“MORE than 3,000 troubled children have turned for help to the NSPCC Sheffield Young People's Centre” The Star’s headline has just shouted at me.
The building in the city centre, a former bank on George Street, was opened seven years ago with support from readers of The Star, who raised £250,000. The centre now helps 450 children a year , aged between nine and eighteen, who are or have suffered bullying, family breakdowns, bereavement, physical, emotional and sexual abuse. It provides a safe and welcoming place for troubled young people and has counselling rooms, play areas and a relaxation lounge.It also has a children's rights service and visiting services for children who have little contact with their family
http://www.thestar.co.uk/news/3000-kids-helped-at-NSPCC.5204164.jp for full report and contact details.
The Young People’s Centre is, of course a great achievement and a wonderful support service for people in need. Many youngsters will, I am sure, be able to lead happier, safer, more positive lives in the future because of this support.
But I can not stop thinking – what ARE we doing to our children? And why ?
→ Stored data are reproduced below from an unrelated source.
Computed values

Mo3WSe8 in Pmm2, -0.75% biaxial strain in the (010) plane / CHGNet 0.3.0+D3(BJ) (machine-learned potential) / strain energy per atom 1.731 meV atom⁻¹ / mean in-plane stress (negative in compression) -1.882 GPa
SnPt<sub>3</sub>S<sub>2</sub>Se<sub>6</sub>, two-dimensional (2D) nanosheet, uniaxial strain ε<sub>xx</sub> = -0.8%, x ∥ shortest lattice vector / PET-OMat-S (machine-learned potential) / strain energy per atom 0.480 meV atom⁻¹ / uniaxial stress (tension positive) -0.499 N/m
Si<sub>7</sub>Ge in P-43m, (001) in-plane biaxial strain of +1.2% / Tersoff (force field) / strain energy per atom 2.518 meV atom⁻¹ / mean in-plane stress (negative in compression) 1.655 GPa
Fe<sub>2</sub>Co<sub>2</sub>N in P4/mmm, (001) in-plane biaxial strain of -3.6% / PBE (remark: doubtful) / strain energy per atom 38.13 meV atom⁻¹
NiAl2 in P21/m, +2.25% shear strain between [100] and [010] / EAM (force field) / strain energy per atom 1.292 meV atom⁻¹ / shear stress σ<sub>s</sub> 1.372 GPa
Al<sub>4</sub>PAs<sub>3</sub> in R3m, (0001) in-plane biaxial strain of +3% / PET-MAD-S 1.6 (machine-learned potential) / strain energy per atom 19.57 meV atom⁻¹ / mean in-plane stress (negative in compression) 4.446 GPa
MgCd<sub>2</sub>SeTe<sub>2</sub> in Cm, +3% strain along [010], no Poisson relaxation / r2SCAN+D4 / strain energy per atom 5.850 meV atom⁻¹ / axial stress under uniaxial loading (tensile positive) 1.937 GPa
θ-TaN, (0001) in-plane biaxial strain of -4.5% / PET-MAD-S 1.6 (machine-learned potential) / strain energy per atom 104.0 meV atom⁻¹ / mean in-plane stress (negative in compression) -38.25 GPa
Fe<sub>3</sub>PtNi<sub>3</sub> in R3m, (0001) in-plane biaxial strain of +2.4% / PET-OMat-S (machine-learned potential) / strain energy per atom 12.61 meV atom⁻¹ / mean in-plane stress (negative in compression) 6.593 GPa
strontiofluorite (SrF<sub>2</sub>), (110) biaxial strain, ε<sub>∥</sub> = +2.4%, ε<sub>⊥</sub> = 0 / PBE+D3(BJ) / strain energy per atom 8.819 meV atom⁻¹ / mean in-plane stress (negative in compression) 3.312 GPa
GeSi<sub>5</sub>N<sub>8</sub> in R-3m, (0001) in-plane biaxial strain of -0.75% / PET-OMat-S+D3(BJ) (machine-learned potential) / strain energy per atom 2.407 meV atom⁻¹ / mean in-plane stress (negative in compression) -6.120 GPa
NaLuS<sub>2</sub> in R-3m, +3% axial strain in the [1-100] direction / r2SCAN / strain energy per atom 6.296 meV atom⁻¹ / axial stress under uniaxial loading (tensile positive) 3.193 GPa
Cu<sub>3</sub>In<sub>2</sub>AlO<sub>6</sub> in C2/m, +3% axial strain in the [001] direction / PBE / strain energy per atom 3.315 meV atom⁻¹ / axial stress under uniaxial loading (tensile positive) 2.943 GPa
SnSi<sub>4</sub> in Cm, (010) biaxial strain, ε<sub>∥</sub> = +1%, ε<sub>⊥</sub> = 0 / WC / strain energy per atom 2.692 meV atom⁻¹ / mean in-plane stress (negative in compression) 1.842 GPa
Sb<sub>2</sub>Se<sub>2</sub>Te in R3m, (0001) in-plane biaxial strain of -1% / PBE+D3(BJ) / strain energy per atom 1.555 meV atom⁻¹ / mean in-plane stress (negative in compression) -0.881 GPa
TiTa<sub>6</sub> in R-3, (0001) in-plane biaxial strain of +2.25% / EAM (force field) / strain energy per atom 16.48 meV atom⁻¹ / mean in-plane stress (negative in compression) 6.367 GPa
W<sub>3</sub>MoO<sub>12</sub> in P4mm, (001) in-plane biaxial strain of -1.5% / PBEsol (remark: doubtful) / strain energy per atom 9.045 meV atom⁻¹
FeSi-type RuSi in P2<sub>1</sub>3, (001) in-plane biaxial strain of +0.75% / PBEsol / strain energy per atom 1.399 meV atom⁻¹ / mean in-plane stress (negative in compression) 2.306 GPa
KLaHf<sub>2</sub>O<sub>6</sub> in I-42m, -1.5% axial strain in the [001] direction / PBE / strain energy per atom 2.935 meV atom⁻¹ / axial stress under uniaxial loading (tensile positive) -4.576 GPa
BiSb3Te6 in R3m, -3% biaxial strain in the (0001) plane / CHGNet 0.3.0+D3(BJ) (machine-learned potential) / strain energy per atom 2.895 meV atom⁻¹ / mean in-plane stress (negative in compression) -0.504 GPa
Rb<sub>4</sub>PtPdF<sub>12</sub> in R-3m, (0001) in-plane biaxial strain of -2.4% / rev-vdW-DF2 / strain energy per atom 2.888 meV atom⁻¹ / mean in-plane stress (negative in compression) -1.114 GPa
wurtzite GaP in P63mc, +0.5% uniaxial strain along [11-20] / PBE / strain energy per atom 0.218 meV atom⁻¹ / axial stress under uniaxial loading (tensile positive) 0.657 GPa
tetragonal perovskite PbTiO<sub>3</sub>, (110) in-plane biaxial strain of +3% / PBEsol / strain energy per atom 12.11 meV atom⁻¹ / mean in-plane stress (negative in compression) 5.206 GPa
MgCd in P3m1, (0001) in-plane biaxial strain of +4.5% / PBE (remark: doubtful) / strain energy per atom 14.41 meV atom⁻¹
In<sub>2</sub>NAs in P3m1, (0001) in-plane biaxial strain of +0.5% / MACE-MPA-0 (machine-learned potential) / strain energy per atom 0.409 meV atom⁻¹ / mean in-plane stress (negative in compression) 0.599 GPa
HfTiZr<sub>2</sub>O<sub>8</sub> in P-42m, +1.5% axial strain in the [001] direction / PET-MAD-S 1.6 (machine-learned potential) / strain energy per atom 1.912 meV atom⁻¹ / axial stress under uniaxial loading (tensile positive) 3.648 GPa
SnF<sub>2</sub>Br<sub>2</sub> in Cmmm, (010) biaxial strain, ε<sub>∥</sub> = +2.4%, ε<sub>⊥</sub> = 0 / rVV10 / strain energy per atom 10.55 meV atom⁻¹ / mean in-plane stress (negative in compression) 2.336 GPa
BaSrTi2O6 in Fm-3m, +1.5% biaxial strain in the (001) plane / MACE-MPA-0+D3(BJ) (machine-learned potential) / strain energy per atom 5.851 meV atom⁻¹ / mean in-plane stress (negative in compression) 4.865 GPa
Ca<sub>4</sub>ZnO<sub>5</sub> in I4/mmm, -3% axial strain in the [001] direction / rigid-ion Morse (force field) / strain energy per atom 10.79 meV atom⁻¹ / axial stress under uniaxial loading (tensile positive) -9.491 GPa
SnSi<sub>7</sub>C<sub>8</sub> in Pm, (001) in-plane biaxial strain of -1.5% / PET-OMAD-S (machine-learned potential) / strain energy per atom 8.092 meV atom⁻¹ / mean in-plane stress (negative in compression) -8.080 GPa
HfRhGe in P-62m, +3% biaxial strain in the (10-10) plane / PET-OMat-S (machine-learned potential) / strain energy per atom 22.00 meV atom⁻¹ / mean in-plane stress (negative in compression) 6.737 GPa
cubic BaTiO<sub>3</sub> in Pm-3m, shear strain of +3.38% between the [001] and [110] directions / rigid-ion Morse (force field) / strain energy per atom 5.970 meV atom⁻¹ / shear stress σ<sub>s</sub> 4.414 GPa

Computed values

Within HSE03, Cu2IrGa (P4/mmm, no. 123) is found to have a calculated E_g of 0.0 eV.
La4Cu3Ge (Pmm2, no. 25) (biaxially strained by +0.8% in the (001) plane) was studied in r²SCAN, where its calculated E_g equals 0.0 eV.
Ba2GaNbO6 (Fm-3m, no. 225) was studied in r²SCAN, where its ΔH_f equals -2.9 eV per atom.
VTi2SiC4 (P3m1, no. 156) was studied in MACE-MPA-0 (machine-learned potential), where its ΔH_f equals -0.1 eV per atom.
ZrSi (F-43m, no. 216) was studied in HSE (remark: doubtful: it includes the strain energy of another functional's geometry), where its ΔH_f equals 0.4 eV per atom. Measurements on ZrSi (phase not stated) find a formation enthalpy of -35.3 kcal/mol, or -0.765 eV/atom (298 K).
V4ReCu3As4 (I4mm, no. 107) was studied in GGA-PBEsol, where its ΔH_f equals -0.2 eV per atom.
MoO2 (Fm-3m, no. 225) was studied in optB88-vdW, where its maximum spin magnetic moment on a single atom equals 1.851 μB.
Within r²SCAN, B1 ScSe (biaxially strained by +1.5% in the (110) plane) is found to have a cell volume per atom of 21 Å3/atom. When unstrained ScSe (Fm-3m) is measured, the volume is 20.09 Å³/atom (diffraction).
rhombohedral WS2 (uniaxial [11-20] strain of +2.4%) was studied in GFN1-xTB (tight binding) (remark: doubtful: it relaxed to a cell whose proportions differ from the given one's by over 8%), where its cell volume per atom equals 17 Å3/atom. As measured, unstrained WS2 (R3m) has a volume of 17.74 Å³/atom (diffraction).
Within vdW-DF-cx, LaCo2In2B (P4/mmm) is found to have a total magnetic moment per atom of 0.2 μB per atom.
LaRuGe (P6_3/mmc, no. 194) was studied in GGA-PBEsol, where its ΔH_f equals -0.5 eV per atom.
TiF (R-3m, no. 166) (biaxially strained by +2% in the (0001) plane) was studied in r2SCAN+D3(BJ) (remark: doubtful: the average over energy may be far from the value at the Fermi level itself, and can even change the other way), where its density of states within about 0.2 eV of the Fermi energy equals 0.392 states/eV per atom and its mean carrier speed at the Fermi energy equals 1.146 10⁵ m/s.
Within r²SCAN, Sr2InBiO6 (C2/m) is found to have an average In-site bond length (4 nearest neighbors) of 2.148 Å.
BaZrAs2O8 (C2/m, no. 12) (in the BaTiAs2O8 lattice) was studied in HSE12+SOC, where its calculated minimum vertical band gap equals 6.513 eV.
Within HSE, Sc3PdO (I4/mcm, no. 140) is found to have a density of states within about 0.2 eV of the Fermi energy of 0.579 states/eV per atom.
Within HSE, PdAu2InSb (P3m1, no. 156) is found to have a lowest optical phonon frequency at Γ (imaginary shown as negative) of 44.98 cm-1.
Within HSE, B2 TiRh (Pm-3m, no. 221) is found to have a cell volume per atom of 15 Å3/atom. Experiment gives TiRh (P4/mmm) a volume of 14.60 Å³/atom (diffraction).
NiB (Cmcm) (+4.5% shear strain between [010] and [100]) was studied in MACE-MPA-0 (machine-learned potential), where its lowest optical phonon frequency at Γ (imaginary shown as negative) equals 197.4 cm-1.
ordered Mg0.5Zn1.5Pt (Cmmm, no. 65) was studied in HSE, where its density of states within about 0.4 eV of the Fermi energy equals 0.263 states/eV per atom.
AlBN2 (P-4m2, no. 115) (biaxially strained by +1% in the (001) plane) was studied in GGA-PBEsol, where its lowest optical phonon frequency at Γ (imaginary shown as negative) equals 235.4 cm-1, its average lattice thermal conductivity at 300 K equals 113.4 W/(m K), its phonon thermal conductivity κ_ph in the plane normal to c at 300 K equals 130.9 W/(m K), its c-axis κ_lat at 300 K equals 78.49 W/(m K) and its Tr(κ_L)/3 at 300 K with zero isotopic mass variance equals 116.4 W/(m K).
α-AgGaO2 (+1.5% shear deformation between [11-20] and [0001]) was studied in mTASK, where its calculated minimum vertical band gap equals 2.937 eV. In the lab, unstrained AgGaO2 (β, cristobalite structure, Pna21) shows a band gap of 2.18 eV.
BaSrSnO4 (Cmcm) was studied in LAK (remark: doubtful: it includes the strain energy of another functional's geometry), where its ΔH_f equals -2.7 eV per atom.
Within LDA, Al2NP (P-4m2, no. 115) (uniaxial [100] strain of -1.6%) is found to have an energy difference ΔE with respect to the unstrained lattice of 1.462 meV/atom, a uniaxial normal stress (compression negative) of -1.987 GPa, an orientationally averaged unscreened plasma frequency of 1.918 eV and a ρ_0λ averaged over transport directions of 62.44 10⁻¹⁶ Ω m².
SnHg3S4 (P-43m) was studied in GGA-PBEsol (remark: doubtful), where its ε_s equals 19.
Within r²SCAN, BeCdGeS2O2 (C2) is found to have a ΔH_f of -1.3 eV per atom.
PdNi2Al (P4/mmm, no. 123) (under 2.5 GPa pressure) was studied in r²SCAN, where its lattice parameter a equals 3.606 Å, its lattice parameter c equals 3.707 Å, its theoretical density equals 8.638 g/cm^3, its average nearest-neighbor distance equals 2.550 Å, its shortest center-to-vertex distance in the Pd coordination polyhedron equals 2.550 Å and its maximum first-shell bond length around palladium equals 2.586 Å.
Within GGA-PBEsol, In4Ga2As3Sb3 (P3m1, no. 156) ([1-100] axis strained by +1%, remaining dimensions unchanged) is found to have an energy difference ΔE with respect to the unstrained lattice of 0.768 meV/atom and a uniaxial normal stress (compression negative) of 0.828 GPa.
RbPbH2 (C2, no. 5) was studied in N12-SX, where its calculated E_g equals 2.0 eV.
CaS3 (Aea2) was studied in vdW-DF2, where its cell volume per atom equals 24 Å3/atom.
Within PET-OMat-S (machine-learned potential), CaLa2Ir (R-3m) is found to have a cell volume per atom of 38 Å3/atom.
Within GGA-PBEsol, NaLa2TaS4O2 (P1, no. 1) is found to have an ε_s of 27.
RhNi2Mg3 (P4/mmm) was studied in GGA-PBEsol, where its cell volume per atom equals 14 Å3/atom.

The statistics of cruelty and abuse truly are shocking, I do not intend to analyse them or compare them to other areas of the country or the world. (I am not smart enough to even attempt that and am also a little cynical about these sort of comparisons) The important fact is that this is happening and increasing, disproportionately to the increase of population in general.
We can debate endlessly whether people watching too much TV or playing violent computer games is the cause of this. The breakdown of family life and society is a constant topic of debate, even at the school gates. This was not the case when I took my own children to school not so many years ago, but it is the case now as my grandchildren begin their school lives. Before someone asks, no I have not done surveys and collected figures on opinion. I (and many others) just sense it - we know it because we are living it. Anger at a multitude of situations appears to cause physical violence so very easily and naturally, today. Worrying.
Even more worrying is that also at the school gates I hear parents cursing their children in the vilest of language, and then punish those same children for swearing back at them.
So, what do we do? I hear you asking. Some might even tell the tales of being belted by their father for a misdemeanour in childhood which “never did me any harm”.
I suggest that it did. If we bring up our children surrounded by violence, cruelty and abuse, then these things will be perpetuated in their childhood and in their adulthood.
Blame the parents?
Blame is not the right word, but parents need to be responsible. But also support them in an increasingly difficult task of educating their children in a society that has authorities who lie constantly and has Police who beat senseless the “protesters” who object to this. A society which does not appear to care for it's people can not expect it's people to be responsible and to care for each other.